We want researchers to conduct effective, honest, useful, and groundbreaking research. We can’t just give everyone money regardless of their ability to conduct effective research, so we implement grant competitions as a form of oversight. Researchers and projects are ranked based on past productivity, perceived value of the proposal, etc. The general effect of this is to greatly improve the efficiency of the spending compared to a random allocation of the money, but there are two ways in which this process can exceed its peak of ability to produce good research: First, over time, various interest groups and administrators impose more and more criteria for evaluating the quality of the research. Does it conduct analysis of gender differences? Does it use aboriginal populations? Does it include a collaboration with at least 4 universities, 3 provinces, and 5 disciplines? Now, in order to get the funding, the researchers try to jump through all these hoops rather than pursuing what would have seemed to be good research absent such criteria. Those wo succeed are not the best researchers, but rather those who are best at the politics of research. The presence of well-intentioned rules destroys the creative process. At the same time, intense pressure to perform (get grants or lose your job!) creates a culture of slight dishonesty. Rather than wanting to publish in Nature and Science because it means we’ve done good research, we want to publish there because our career depends on it. We develop a slight tendency to ignore results that contradict what we want to find (and can publish easily), and we conduct research that will boost our CV, whether or not it is good at generating knowledge. So, both for pressure on researchers and criteria for grant evaluation, intermediate levels are more productive than high levels.

2) Fishing Quotas

(Caveat: I’m guessing on this one, but it seems the principle must apply.) We want to protect fish stocks and biodiversity of oceans, so we impose quotas on the catch of various species. However, in most cases there are a few people who disobey the laws (which are often hard to enforce, especially offshore where fishermen from other countries can come in). This puts fishermen who follow the laws at a disadvantage. If the quotas are too small, the disadvantage is too large, and it will be ignored or circumvented more often. Compliance is thus likely to be highest at intermediate levels. The same principle likely applies to almost any good where too much regulation will increase the black market.
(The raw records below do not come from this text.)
compound, case, theory, remark, result
"organosilicate glass (SiCOH) in porous form (methyl:Si = 2:3, cell formula Si27C18O45H54)", "one HCl molecule, at the bottleneck of one simulation cell, centered 3.18 Å from the nearest atom of the unperturbed glass, shortest guest–host contact H···H 2.12 Å", transition-state theory on r²SCAN+rVV10, "not checked against measurements; the glass is a bond-switching model; the top is approximate, as no saddle converged; uncertain by an order of magnitude or more; a real film may be far more permeable", "log10 of the permeability in mol/(m s Pa) (that cell's, dilute gas, 200 °C) -12.1; log10 of the permeability in mol/(m s Pa) (that cell's, dilute gas, 400 °C) -12.5"
m-hafnia, "B_i, q = 0, S = 1/2, approximately C1 symmetry", r²SCAN on HSE06 geometries, this charge is never the stable one, net spin on all the B atoms 0.42 electrons; net spin on all the Hf atoms 0.28 electrons; net spin on all the O atoms 0.30 electrons
Si-terminated CoSi2(111) with one Co atom 0.7 Å below the surface replaced by Ti, -, rev-vdW-DF2, this method missed its lab check on pure metals; the thin clean slab is slightly more stable with its upper planes slid, "substitution energy (Ti taken from solid Ti, Co returned to ferromagnetic solid Co) 0.91 eV"
acid attack by aqueous H3O⁺ on the silicon nitride model cluster SiF3-NH2 with hydrolysis of its Si–N bond, "explicit solvation by 3 further H2O, 1 mol dm⁻³ etchant, by an associative mechanism", DLPNO-CCSD(T)/CBS//B3LYP-D4 plus ωB97M-V/SMD solvation, "this method missed its lab check; a structure keeps a stray imaginary mode; probably too high, as the hydronium must stay beside the bond", "Gibbs energy of the third transition state relative to the separated reactants (H transfer, 25 °C) -9.1 kJ/mol"
free-standing (0001) film of 4 cation layers cut from hexagonal (P-3m1) La2O3, "Miller indices referred to a 3.9 × 3.9 × 6.1 Å cell, 2×2 surface cell, 7 H2O adsorbed per 53 Å² cell on each surface", r²SCAN on r²SCAN+rVV10 geometries, "the same calculation in r2SCAN+rVV10 missed its lab check; the film left that phase as it relaxed, and what it became depends on the search; the phase may yet survive in DFT", "energy change from the bare film (per H2O taken up, negative if favorable) -1.068 eV"
pristine NiAl(110), "I atom (bonded to 2 Ni of the surface; one of 2 alike) of intact adsorbed SiH2I2, 1.08 nm⁻² coverage", r²SCAN ΔSCF on r²SCAN+rVV10 geometries, "its lab check passed, but had no case like this; partly dissociated, with a bond stretched by over 18%", "core-level I 3d5/2 binding energy (from the Fermi level, calibrated to one measured line) 620.03 eV"
the gas-phase dissociation AlH2(SH) → AlH2 + SH, -, ωB97M-V//ωB97X-D3(BJ), not checked against measurements, bond dissociation energy at 0 K 4.18 eV
gas-phase reaction Ru(thd)2(CO)2 → Ru(thd)2(CO) + CO, "thd: 2,2,6,6-tetramethyl-3,5-heptanedionato", a collision-limit estimate on ωB97M-V//PBE0-D3(BJ), not checked against measurements, log10 of an upper bound on the high-pressure rate constant in s⁻¹ (200 °C) -0.1; log10 of an upper bound on the high-pressure rate constant in s⁻¹ (300 °C) 3.1; log10 of an upper bound on the high-pressure rate constant in s⁻¹ (400 °C) 5.3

Calculated properties

potassium gallium hydride (KGaH₄) (space group F-43m, No. 216) / HISS / calculated lowest direct bandgap 6.636 eV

Task: estimate the r²SCAN result for K3Si(NO3)F6 (P63/mmc) (remark: without LO-TO splitting).
Answer: highest-frequency Γ mode without LO–TO splitting 1390 cm^-1

Q: What does r2SCAN+U give for fresnoite-type Ba<sub>2</sub>VSi<sub>2</sub>O<sub>8</sub> (remark: without LO-TO splitting)?
A: The highest-frequency Γ mode without LO–TO splitting is 1032 cm^-1.

Task: estimate the r²SCAN result for SrMn<sub>2</sub>As<sub>2</sub> (I4/mmm) (remark: without LO-TO splitting).
Answer: highest-frequency Γ mode without LO–TO splitting 244 cm^-1

Q: What does r²SCAN give for SrAg<sub>2</sub>P<sub>4</sub>O<sub>12</sub> (P4/nbm) (remark: without LO-TO splitting)?
A: The highest-frequency Γ mode without LO–TO splitting is 1254 cm^-1.

Q: What does r2SCAN+U+rVV10 give for In<sub>2</sub>CrZr<sub>2</sub>S<sub>6</sub> (C2/m) (remark: has imaginary modes; without LO-TO splitting)?
A: The highest-frequency Γ mode without LO–TO splitting is 322 cm^-1.

Task: estimate the r²SCAN result for SrAuF<sub>4</sub> (I4/mcm) (remark: without LO-TO splitting).
Answer: highest-frequency Γ mode without LO–TO splitting 464 cm^-1

Q: What does r2SCAN+U give for AgFe<sub>2</sub>F<sub>8</sub> (C2/m) (remark: without LO-TO splitting)?
A: The highest-frequency Γ mode without LO–TO splitting is 570 cm^-1.

Q: What does r²SCAN give for Cr<sub>2</sub>As (P4/nmm) (remark: without LO-TO splitting)?
A: The highest-frequency Γ mode without LO–TO splitting is 270 cm^-1.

From a political perspective, this principle is interesting because it means that in most cases both the extreme right and extreme left are liable to produce disastrous outcomes. Polarization of society means that there are fewer people working in the middle to create effective policies, and more a tug of war between the extremes. Even when this results in compromise, it may be a compromise that involves far too much regulation in some places and far too little in others, rather than a balanced amount throughout.